**Task details:** According to the text on variational inference with Pathfinder, how many independent Pathfinder runs does the pathfinder method use by default?

**Page extract:**
____

6 Variational Inference using Pathfinder
The CmdStan method pathfinder
uses the Pathfinder algorithm of
Zhang et al. (2022). Pathfinder is a variational method for
approximately sampling from differentiable log densities. Starting
from a random initialization, Pathfinder locates normal approximations
to the target density along a quasi-Newton optimization path, with
local covariance estimated using the negative inverse Hessian estimates
produced by the L-BFGS optimizer. Pathfinder returns draws from the
Gaussian approximation with the lowest estimated Kullback-Leibler (KL)
divergence to the true posterior.
Pathfinder differs from the ADVI method in that it uses quasi-Newton optimization on the log posterior instead of stochastic gradient descent (SGD) on the Monte Carlo computation of the evidence lower bound (ELBO). Pathfinder’s approach is both faster and more stable than that of ADVI. Compared to ADVI and short dynamic HMC runs, Pathfinder requires one to two orders of magnitude fewer log density and gradient evaluations, with greater reductions for more challenging posteriors.
A single run of the Pathfinder algorithm generates a set of
approximate draws. Inference is improved by running multiple
Pathfinder instances and using Pareto-smoothed importance resampling
(PSIS) of the resulting sets of draws. This better matches non-normal
target densities and also eliminates minor modes. By default, the
pathfinder
method uses 4 independent Pathfinder runs, each of which
produces 1000 approximate draws, which are then importance resampled
down to 1000 final draws.

____

**Material shown:**
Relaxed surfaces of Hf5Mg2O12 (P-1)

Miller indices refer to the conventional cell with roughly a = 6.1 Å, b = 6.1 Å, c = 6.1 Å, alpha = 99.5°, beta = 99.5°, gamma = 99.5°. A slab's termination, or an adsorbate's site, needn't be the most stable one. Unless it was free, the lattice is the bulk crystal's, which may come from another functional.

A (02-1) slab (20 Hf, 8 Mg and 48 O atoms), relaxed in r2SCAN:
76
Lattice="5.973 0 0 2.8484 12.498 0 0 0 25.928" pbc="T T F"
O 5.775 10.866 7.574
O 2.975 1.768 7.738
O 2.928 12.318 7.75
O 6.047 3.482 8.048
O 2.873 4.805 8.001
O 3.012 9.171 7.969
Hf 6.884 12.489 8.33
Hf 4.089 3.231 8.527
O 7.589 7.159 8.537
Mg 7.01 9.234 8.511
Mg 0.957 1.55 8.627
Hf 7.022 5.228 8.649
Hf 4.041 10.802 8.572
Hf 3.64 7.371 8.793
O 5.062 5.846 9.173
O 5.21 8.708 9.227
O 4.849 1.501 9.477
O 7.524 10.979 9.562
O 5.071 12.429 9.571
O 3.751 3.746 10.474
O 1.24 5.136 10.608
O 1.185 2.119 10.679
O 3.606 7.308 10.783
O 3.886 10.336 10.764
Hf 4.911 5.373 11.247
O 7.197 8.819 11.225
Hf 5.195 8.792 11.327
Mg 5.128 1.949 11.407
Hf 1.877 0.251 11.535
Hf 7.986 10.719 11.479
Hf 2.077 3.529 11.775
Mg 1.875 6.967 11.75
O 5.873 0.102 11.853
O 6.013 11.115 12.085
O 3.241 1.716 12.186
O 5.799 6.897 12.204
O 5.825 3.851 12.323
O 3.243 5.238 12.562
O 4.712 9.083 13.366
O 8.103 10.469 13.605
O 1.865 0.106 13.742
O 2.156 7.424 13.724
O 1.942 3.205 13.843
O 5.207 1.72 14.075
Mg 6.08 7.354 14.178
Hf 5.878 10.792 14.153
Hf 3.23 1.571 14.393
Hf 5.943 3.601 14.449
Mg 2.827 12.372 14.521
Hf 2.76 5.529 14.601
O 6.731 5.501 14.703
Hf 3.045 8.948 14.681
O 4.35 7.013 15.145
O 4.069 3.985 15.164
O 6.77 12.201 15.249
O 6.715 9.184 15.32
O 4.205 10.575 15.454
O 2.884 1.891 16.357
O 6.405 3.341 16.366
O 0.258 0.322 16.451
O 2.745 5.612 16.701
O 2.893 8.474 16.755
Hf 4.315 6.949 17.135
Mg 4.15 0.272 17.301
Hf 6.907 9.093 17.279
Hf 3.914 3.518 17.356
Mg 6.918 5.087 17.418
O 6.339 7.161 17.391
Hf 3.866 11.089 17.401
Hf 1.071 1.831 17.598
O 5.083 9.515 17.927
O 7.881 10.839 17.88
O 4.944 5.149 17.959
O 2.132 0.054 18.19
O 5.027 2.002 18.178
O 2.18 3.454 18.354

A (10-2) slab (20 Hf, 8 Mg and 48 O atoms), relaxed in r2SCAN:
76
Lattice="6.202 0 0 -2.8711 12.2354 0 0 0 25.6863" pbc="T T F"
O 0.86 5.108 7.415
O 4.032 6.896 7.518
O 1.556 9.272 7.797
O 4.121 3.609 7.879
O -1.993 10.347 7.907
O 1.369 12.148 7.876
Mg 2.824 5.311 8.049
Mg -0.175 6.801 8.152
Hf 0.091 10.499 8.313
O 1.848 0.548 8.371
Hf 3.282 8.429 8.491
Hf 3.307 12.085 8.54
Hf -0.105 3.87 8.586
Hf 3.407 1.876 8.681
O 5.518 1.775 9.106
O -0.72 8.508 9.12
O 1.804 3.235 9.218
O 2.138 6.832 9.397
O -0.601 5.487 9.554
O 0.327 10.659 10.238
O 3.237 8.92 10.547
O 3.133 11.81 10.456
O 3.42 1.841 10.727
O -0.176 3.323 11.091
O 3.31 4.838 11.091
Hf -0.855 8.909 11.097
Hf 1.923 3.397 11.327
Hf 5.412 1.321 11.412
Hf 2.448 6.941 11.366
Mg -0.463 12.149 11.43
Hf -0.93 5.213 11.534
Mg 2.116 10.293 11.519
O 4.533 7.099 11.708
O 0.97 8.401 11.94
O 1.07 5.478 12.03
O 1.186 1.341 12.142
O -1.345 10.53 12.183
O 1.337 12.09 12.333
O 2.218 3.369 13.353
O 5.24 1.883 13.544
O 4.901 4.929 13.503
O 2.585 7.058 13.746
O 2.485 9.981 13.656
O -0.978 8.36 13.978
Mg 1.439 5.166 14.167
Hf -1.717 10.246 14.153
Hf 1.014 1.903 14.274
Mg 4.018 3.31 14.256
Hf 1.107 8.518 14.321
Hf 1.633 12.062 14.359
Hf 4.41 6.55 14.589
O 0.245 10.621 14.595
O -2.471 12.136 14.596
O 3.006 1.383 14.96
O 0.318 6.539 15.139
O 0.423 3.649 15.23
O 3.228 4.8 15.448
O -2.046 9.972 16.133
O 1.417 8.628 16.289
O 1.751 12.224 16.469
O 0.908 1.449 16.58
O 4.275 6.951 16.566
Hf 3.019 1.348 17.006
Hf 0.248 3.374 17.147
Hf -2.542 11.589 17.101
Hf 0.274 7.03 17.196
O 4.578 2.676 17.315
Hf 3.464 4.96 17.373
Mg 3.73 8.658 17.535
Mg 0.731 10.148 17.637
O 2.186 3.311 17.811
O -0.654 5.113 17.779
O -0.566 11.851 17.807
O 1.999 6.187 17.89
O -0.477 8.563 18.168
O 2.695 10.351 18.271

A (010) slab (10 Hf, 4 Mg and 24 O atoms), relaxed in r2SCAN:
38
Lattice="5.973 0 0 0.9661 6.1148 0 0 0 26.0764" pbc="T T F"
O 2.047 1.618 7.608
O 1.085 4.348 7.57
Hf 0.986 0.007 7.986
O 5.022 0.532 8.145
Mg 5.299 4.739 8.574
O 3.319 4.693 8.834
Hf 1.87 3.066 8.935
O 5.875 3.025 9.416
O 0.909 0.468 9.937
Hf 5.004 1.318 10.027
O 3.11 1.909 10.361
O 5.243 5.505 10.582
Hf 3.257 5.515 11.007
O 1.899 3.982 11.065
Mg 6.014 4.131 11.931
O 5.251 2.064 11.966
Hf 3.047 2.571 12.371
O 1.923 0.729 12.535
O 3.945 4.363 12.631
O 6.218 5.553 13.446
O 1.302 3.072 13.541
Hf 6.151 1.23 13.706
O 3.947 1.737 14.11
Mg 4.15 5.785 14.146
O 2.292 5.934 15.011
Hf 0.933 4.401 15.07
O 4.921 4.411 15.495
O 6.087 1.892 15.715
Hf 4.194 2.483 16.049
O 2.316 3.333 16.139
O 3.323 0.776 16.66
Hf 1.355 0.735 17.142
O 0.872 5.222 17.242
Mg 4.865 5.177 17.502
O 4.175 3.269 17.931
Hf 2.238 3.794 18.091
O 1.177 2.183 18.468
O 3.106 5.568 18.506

____

**Exercise output:** By default, the pathfinder method uses 4 independent Pathfinder runs.